I always get unique looks from passengers of my own when I am briefing them before taking them on a flight with me at the controls. The looks come when I tell them where the ELT is and tell them that if for some reason we need search and rescue and I am unable to get to the ELT, one of them should get to it and make sure it has activated itself and if not, they should activate it by flipping a switch.
The thought that came to me when I saw the ELT yesterday morning was how many times I have worked with businesses that call their senior management team an ELT (Executive Leadership Team). Yes, the same acronym ELT can stand for Executive Leadership Team, Emergency Locator Transmitter and probably many other things as well. Then I reflected on how often an executive team if not careful, can spend a lot of its time focusing on identifying and responding to emergency situations, if not creating the emergency themselves – thereby behaving more like an Emergency Locator Transmitter than an Executive Leadership Team.
Too often, I have watched executive teams spend their energies on emergency responses, where it seems one of their primary functions is to push a panic button when something goes wrong. I am not trying to sound overly critical, as I have also witnessed many strong executive teams who do not panic, but rather lead in planned and thoughtful ways. Teams that simply jump from emergency response to emergency response though, exist far too often and are low on the effectiveness scale.
Have you had a good look at your executive team recently and reflected on the extent to which you may be functioning as a reactive team, responding primarily when there is an “emergency” of sorts? Of course the executive team has a role to play in these situations, but your primary role is to plan in a proactive way, predicting as much as possible and putting in enough risk mitigation strategies upfront such that these emergencies are seldom realized and that when faced with them, automatic responses are put in place in a calm way. Emergencies will happen, but don’t get caught falling into the trap of being an executive team and focusses on managing from emergency to emergency.
Cameron’s Call to Action
- Request direct feedback from your middle managers in particular how they perceive your executive team relative to your proactive planning and leading versus your crisis management every time there is an emergency.
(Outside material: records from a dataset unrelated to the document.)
Relaxed structures from a DFT study of the aqueous equilibrium [Ge(C2O4)(OH)3(H2O)]⁻ ⇌ [Ge(C2O4)(OH)4]²⁻ + H⁺; ligand, in any protonation state: oxalate

They can include metastable forms and fragments. Learned potentials proposed many of the starting structures.

A dissolved species (2 C, 1 Ge, 4 H and 8 O atoms, charge -2, singlet), relaxed in B3LYP-D4 in a continuum of water:
15
pbc="F F F"
Ge 0.405 -0.557 -0.126
O -1.471 0.147 -0.535
C -1.77 1.295 -0.049
O -2.849 1.874 -0.182
C -0.617 1.955 0.772
O 0.446 1.242 0.843
O -0.774 3.066 1.282
O -0.019 -2.163 -0.964
O 2.199 -0.822 0.293
O -0.233 -1.212 1.509
O 0.881 0.319 -1.711
H 1.847 0.339 -1.766
H -0.522 -2.127 1.376
H 0.222 -2.098 -1.899
H 2.256 -1.259 1.155

A dissolved species (2 C, 1 Ge, 4 H and 8 O atoms, charge -2, singlet), relaxed in B3LYP-D4 in a continuum of water:
15
pbc="F F F"
Ge 0.614 -0.258 0.063
O -0.864 0.82 0.99
C -1.983 0.866 0.369
O -2.997 1.455 0.749
C -1.995 0.083 -0.984
O -0.883 -0.493 -1.268
O -3.012 0.055 -1.677
O 1.78 -1.305 -0.937
O 1.012 1.298 -0.921
O 1.694 0.214 1.511
O -0.09 -1.787 0.887
H 2.242 -0.729 -1.564
H 1.638 1.819 -0.397
H 2.562 -0.202 1.399
H 0.282 -1.838 1.78

A dissolved species with 12 outer waters (2 C, 1 Ge, 28 H and 20 O atoms, charge -2, singlet), relaxed in B3LYP-D4 in a continuum of water:
51
pbc="F F F"
Ge 0.028 -0.498 0.587
O -1.863 0.091 0.072
C -2.168 1.29 0.364
O -3.22 1.858 0.033
C -1.088 2.047 1.191
O -0.036 1.363 1.42
O -1.293 3.206 1.564
O -0.298 -2.182 -0.112
O 1.815 -0.665 1.081
O -0.65 -1.036 2.25
O 0.473 0.306 -1.031
H 1.431 0.426 -1.17
H -0.857 -1.981 2.22
H 0.111 -2.296 -0.996
H 1.919 -1.247 1.866
O -2.618 0.35 3.485
H -2.178 1.128 3.857
H -1.891 -0.155 3.032
O -1.03 0.823 -3.183
H -0.525 0.655 -2.342
H -1.982 0.807 -2.939
O -4.167 4.426 0.536
H -3.774 3.535 0.396
H -5.044 4.37 0.129
O 3.317 0.758 -1.693
H 3.401 -0.213 -1.558
H 3.464 1.127 -0.794
O -3.779 0.845 -2.51
H -4.242 1.526 -3.021
H -3.724 1.209 -1.598
O 0.985 -2.751 -2.551
H 0.596 -2.246 -3.313
H 0.896 -3.687 -2.785
O -0.11 -1.295 -4.57
H -0.852 -1.765 -4.978
H -0.52 -0.516 -4.1
O 2.187 -2.602 3.093
H 3.118 -2.872 3.074
H 1.723 -3.245 2.499
O 0.797 4.39 2.964
H 0.051 3.973 2.472
H 0.457 5.256 3.234
O 3.157 -1.95 -0.959
H 2.681 -1.558 -0.186
H 2.438 -2.257 -1.552
O 0.759 -4.165 1.355
H 0.369 -3.443 0.783
H 1.335 -4.671 0.764
O 3.383 1.514 1.013
H 4.21 1.305 1.472
H 2.807 0.71 1.134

- Review recent “emergency” type situations that have launched your team into a crisis response. Was the response necessary each and every time, or could you have avoided the crisis management?
- Determine the most likely “emergencies” that your company could encounter in the next 18 to 24 months and plan in advance for business continuity and a planned response to various potential “crises” that could arise.
Be sure not to be the emergency locator style of executive team or you will be spinning your wheels, will create panic and insecurity throughout the company and have everyone always on the end of their seat, waiting for the next panic. The teams (I have seen many) that manage from crisis to crisis think they are leading, but they are not.